Configuration Examples

Local Cluster with Custom Settings

from prefect_dask import DaskTaskRunner

# Create task runner with custom local cluster
task_runner = DaskTaskRunner(
    cluster_kwargs={
        "n_workers": 4,
        "threads_per_worker": 2,
        "memory_limit": "2GB",
        "dashboard_address": ":8787"
    }
)

Remote Cluster Connection

# Connect to existing cluster by address
task_runner = DaskTaskRunner(address="192.168.1.100:8786")

# Connect to existing cluster object
import distributed
cluster = distributed.LocalCluster()
task_runner = DaskTaskRunner(cluster=cluster)

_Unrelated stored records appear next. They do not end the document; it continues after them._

DFT results

LAK on r2SCAN geometries gives a Zn atom (bonded to 4 O; 2.44 Å from the defect) at an O vacancy (charge +2; the missing O was bonded to 1 In and 3 Zn; nearest metals In at 2.0 Å, Zn at 2.4 Å, Zn at 2.4 Å, Zn at 2.5 Å and Zn at 3.1 Å) in amorphous In-Ga-Zn oxide (In:Ga:Zn = 1:1:4) (remark: such values missed their lab check; a learned potential made the glass) a ⁶⁷Zn C_Q of 28.3 MHz.

DFT-r2SCAN predicts that a Zn atom (neighbours O at 1.97, 1.99, 2.04 and 2.11 Å; nearest metal In at 3.13 Å; 3.66 Å from the defect) at an O vacancy (charge +2; the missing O was bonded to 3 In; nearest metals In at 1.9 Å, In at 2.1 Å, In at 2.6 Å, Zn at 2.9 Å and Zn at 3.3 Å) in non-crystalline In-Zn oxide of metal composition In:Zn = 1:1 (remark: such values missed their lab check; a learned potential made the glass) has a ⁶⁷Zn C_Q of 17.9 MHz and a η_Q of 0.77.

DFT-r2SCAN predicts that a Zn atom (bonded to 4 O at 1.93 to 2.03 Å) in InGaZnO4 quenched into the amorphous state at 3 K ps⁻¹ (defect-free, quenched sample 2) (remark: such values missed their lab check; a learned potential made the glass) has a ⁶⁷Zn C_Q of 14.3 MHz and a η_Q of 0.63.

HSE06 on r2SCAN geometries gives a Zn atom (bonded to 5 O; to 4 O without the defect; 2.86 Å from the defect) at interstitial H (charge -1; as a hydroxyl; nearest metals Zn at 2.7 Å, In at 2.8 Å, In at 2.8 Å, In at 2.8 Å and Zn at 2.9 Å) in amorphous In-Ga-Zn oxide (In:Ga:Zn = 5:1:3) (remark: such values missed their lab check; a learned potential made the glass; it may ionize in a larger cell; metals trap two of the electrons, and in HSE06 such forms are almost never as stable as charge +1; includes a lasting rearrangement of the glass) a ⁶⁷Zn C_Q of -12.1 MHz.

HSE06 on r2SCAN geometries predicts that a Zn atom (bonded to 5 O at 1.99 to 2.24 Å) in amorphous In-Ga-Zn-O (In:Ga:Zn = 1:1:2) (defect-free, quenched sample 6) (remark: such values missed their lab check; a learned potential made the glass) has a ⁶⁷Zn C_Q of -19.2 MHz.

HSE06 on r2SCAN geometries predicts that a Zn atom (bonded to 4 O at 1.90 to 1.98 Å) in amorphous In-Zn oxide (In:Zn = 1:5) (defect-free, quenched sample 1) (remark: such values missed their lab check; a learned potential made the glass) has a ⁶⁷Zn C_Q of 17.4 MHz.

LAK on r2SCAN geometries gives a Zn atom (bonded to 5 O; 2.49 Å from the defect) at interstitial H (charge +1; as a hydroxyl; nearest metals Zn at 2.5 Å, In at 2.5 Å, In at 2.6 Å, Ga at 2.7 Å and In at 3.1 Å) in amorphous In-Ga-Zn-O (In:Ga:Zn = 2:1:1) (remark: such values missed their lab check; a learned potential made the glass) a ⁶⁷Zn C_Q of 14.0 MHz.

r2SCAN with semicore states predicts that a Zn atom (bonded to 3 O at 1.88 to 1.96 Å) in amorphous In-Ga-Zn-O (In:Ga:Zn = 1:2:1) (defect-free, quenched sample 3) (remark: such values missed their lab check; a learned potential made the glass) has a ⁶⁷Zn C_Q of 52.1 MHz.

LAK on r2SCAN geometries predicts that a Zn atom (bonded to 4 O; 3.30 Å from the defect) at interstitial H (charge -1; as H on metal; nearest metals Ga at 1.6 Å, Zn at 2.1 Å, In at 3.1 Å, Zn at 3.2 Å and In at 3.3 Å) in amorphous In-Ga-Zn-O (In:Ga:Zn = 3:1:2) (remark: such values missed their lab check; a learned potential made the glass; usually not the lowest form at this charge; includes a lasting rearrangement of the glass) has a ⁶⁷Zn C_Q of -7.5 MHz.

LAK on r2SCAN geometries predicts that a Zn atom (bonded to 4 O; 3.79 Å from the defect) at an O vacancy holding one H (charge -1; as H on metal; the missing O was bonded to 1 In, 1 Ga and 2 Zn; nearest metals Ga at 1.9 Å, Zn at 2.0 Å, Zn at 2.3 Å, In at 2.9 Å and Zn at 3.5 Å) in amorphous In-Ga-Zn oxide (In:Ga:Zn = 1:3:6) (remark: such values missed their lab check; a learned potential made the glass; it may ionize in a larger cell; metals trap two of the electrons, and in HSE06 such forms are almost never as stable as charge +1; the sign means little, as η is near 1) has a ⁶⁷Zn C_Q of -19.3 MHz.

DFT-r2SCAN predicts that a Zn atom (bonded to 4 O; 3.43 Å from the defect) at interstitial H (charge -1; as H on metal; nearest metals Zn at 1.8 Å, In at 1.8 Å, Ga at 2.6 Å, Zn at 2.9 Å and Zn at 3.0 Å) in amorphous In-Ga-Zn-O (In:Ga:Zn = 1:3:2) (remark: such values missed their lab check; a learned potential made the glass; usually not the lowest form at this charge) has a ⁶⁷Zn C_Q of 25.7 MHz and a η_Q of 0.74.

HSE06 on r2SCAN geometries predicts that a Zn atom (bonded to 4 O; 3.10 Å from the defect) at an O vacancy holding one H (charge +1; as H on metal; the missing O was bonded to 2 In and 2 Zn; nearest metals In at 2.1 Å, In at 2.3 Å, Zn at 2.5 Å, Zn at 3.1 Å and In at 3.7 Å) in amorphous In-Ga-Zn-O (In:Ga:Zn = 2:1:2) (remark: such values missed their lab check; a learned potential made the glass) has a ⁶⁷Zn C_Q of 26.6 MHz.

DFT-r2SCAN gives a Zn atom (bonded to 3 O and 2 H; to 4 O without the defect; 1.83 Å from the defect) at an O vacancy holding two H (charge 0; as two H on metals; the missing O was bonded to 1 In and 3 Zn; nearest metals Zn at 1.9 Å, Zn at 1.9 Å, In at 2.1 Å, Zn at 2.2 Å and In at 3.6 Å) in amorphous In-Ga-Zn-O (In:Ga:Zn = 5:1:6) (remark: such values missed their lab check; a learned potential made the glass) a ⁶⁷Zn C_Q of 25.1 MHz and a η_Q of 0.15.

LAK on r2SCAN geometries predicts that a Zn atom (bonded to 4 O at 1.96 to 2.07 Å) in non-crystalline In-Zn oxide of metal composition In:Zn = 1:3 (defect-free, quenched sample 4) (remark: such values missed their lab check; a learned potential made the glass) has a ⁶⁷Zn C_Q of 34.4 MHz.

LAK on r2SCAN geometries gives a Zn atom (bonded to 4 O at 1.91 to 2.31 Å) in amorphous In-Ga-Zn-O (In:Ga:Zn = 3:1:1) (defect-free, quenched sample 3) (remark: such values missed their lab check; a learned potential made the glass) a ⁶⁷Zn C_Q of 40.5 MHz.

DFT-r2SCAN predicts that a Zn atom (bonded to 4 O at 1.91 to 2.02 Å) (the higher in coupling of 2 such) in amorphous In-Zn oxide (In:Zn = 1:2) (defect-free, quenched sample 1) (remark: such values missed their lab check; a learned potential made the glass) has a ⁶⁷Zn C_Q of 30.5 MHz and a η_Q of 0.53.

DFT-r2SCAN predicts that a Zn atom (bonded to 4 O and 1 H; to 4 O without the defect; 1.79 Å from the defect) at interstitial H (charge -1; as H on metal; nearest metals Zn at 1.6 Å, Zn at 1.8 Å, Ga at 2.8 Å, Ga at 2.9 Å and Ga at 3.1 Å) in amorphous Ga-Zn oxide (Ga:Zn = 1:2) (remark: such values missed their lab check; a learned potential made the glass; usually not the lowest form at this charge) has a ⁶⁷Zn C_Q of 10.3 MHz and a η_Q of 0.35.

LAK on r2SCAN geometries predicts that a Zn atom (bonded to 4 O and 1 H; to 5 O without the defect; 2.01 Å from the defect) at an O vacancy holding one H (charge +1; as H on metal; the missing O was bonded to 1 In, 2 Ga and 1 Zn; nearest metals Ga at 1.8 Å, Zn at 2.0 Å, Ga at 2.3 Å, In at 2.6 Å and In at 3.3 Å) in amorphous In-Ga-Zn-O (In:Ga:Zn = 2:1:3) (remark: such values missed their lab check; a learned potential made the glass) has a ⁶⁷Zn C_Q of 16.6 MHz.

DFT-r2SCAN predicts that a Zn atom (bonded to 4 O; 2.85 Å from the defect) at interstitial H (charge -1; as H on metal; nearest metals In at 1.8 Å, Ga at 1.8 Å, Zn at 2.8 Å, Ga at 3.0 Å and In at 3.1 Å) in amorphous In-Ga-Zn-O (In:Ga:Zn = 2:3:1) (remark: such values missed their lab check; a learned potential made the glass; usually not the lowest form at this charge) has a ⁶⁷Zn C_Q of -27.1 MHz and a η_Q of 0.62.

r2SCAN with semicore states predicts that a Zn atom (bonded to 4 O at 1.91 to 2.08 Å) in non-crystalline In-Zn oxide of metal composition In:Zn = 2:1 (defect-free, quenched sample 2) (remark: such values missed their lab check; a learned potential made the glass; the sign means little, as η is near 1) has a ⁶⁷Zn C_Q of -16.8 MHz.

LAK on r2SCAN geometries gives a Zn atom (bonded to 4 O; 3.84 Å from the defect) at an O vacancy holding one H (charge -1; as H on metal; the missing O was bonded to 2 In and 2 Ga; nearest metals Ga at 2.0 Å, In at 2.1 Å, In at 2.2 Å, Ga at 2.2 Å and In at 3.5 Å) in amorphous In-Ga-Zn oxide (In:Ga:Zn = 3:2:1) (remark: such values missed their lab check; a learned potential made the glass; metals trap two of the electrons, and in HSE06 such forms are almost never as stable as charge +1) a ⁶⁷Zn C_Q of 23.1 MHz.

DFT-r2SCAN gives a Zn atom (bonded to 5 O; 3.77 Å from the defect) at interstitial H (charge -1; as a hydroxyl; nearest metals In at 2.5 Å, In at 2.7 Å, Ga at 2.8 Å, In at 2.8 Å and In at 2.9 Å) in amorphous In-Ga-Zn oxide (In:Ga:Zn = 2:2:1) (remark: such values missed their lab check; a learned potential made the glass; metals trap two of the electrons, and in HSE06 such forms are almost never as stable as charge +1) a ⁶⁷Zn C_Q of -29.7 MHz and a η_Q of 0.63.

LAK on r2SCAN geometries predicts that a Zn atom (bonded to 4 O at 1.96 to 2.03 Å) in amorphous In-Ga-Zn-O (In:Ga:Zn = 4:2:3) (defect-free, quenched sample 5) (remark: such values missed their lab check; a learned potential made the glass) has a ⁶⁷Zn C_Q of -13.1 MHz.

HSE06 on r2SCAN geometries gives a Zn atom (neighbours O at 1.97, 2.01 and 2.11 Å; H at 1.66 Å; nearest metal Zn at 2.64 Å; 1.66 Å from the defect) at interstitial H (charge -1; as H on metal; nearest metals Zn at 1.7 Å, Zn at 1.9 Å, Zn at 2.3 Å, Zn at 2.8 Å and Zn at 3.0 Å) in non-crystalline Ga-Zn oxide of metal composition Ga:Zn = 1:1 (remark: such values missed their lab check; a learned potential made the glass; usually not the lowest form at this charge; includes a lasting rearrangement of the glass) a ⁶⁷Zn C_Q of 33.9 MHz and a η_Q of 0.58.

Cloud Provider Integration

# Using dask-cloudprovider for AWS Fargate
task_runner = DaskTaskRunner(
    cluster_class="dask_cloudprovider.FargateCluster",
    cluster_kwargs={
        "image": "prefecthq/prefect:latest",
        "n_workers": 10,
        "fargate_use_private_ip": True
    }
)

Adaptive Scaling

# Enable adaptive scaling
task_runner = DaskTaskRunner(
    cluster_kwargs={"n_workers": 2},
    adapt_kwargs={
        "minimum": 1,
        "maximum": 20,
        "target_duration": "30s"
    }
)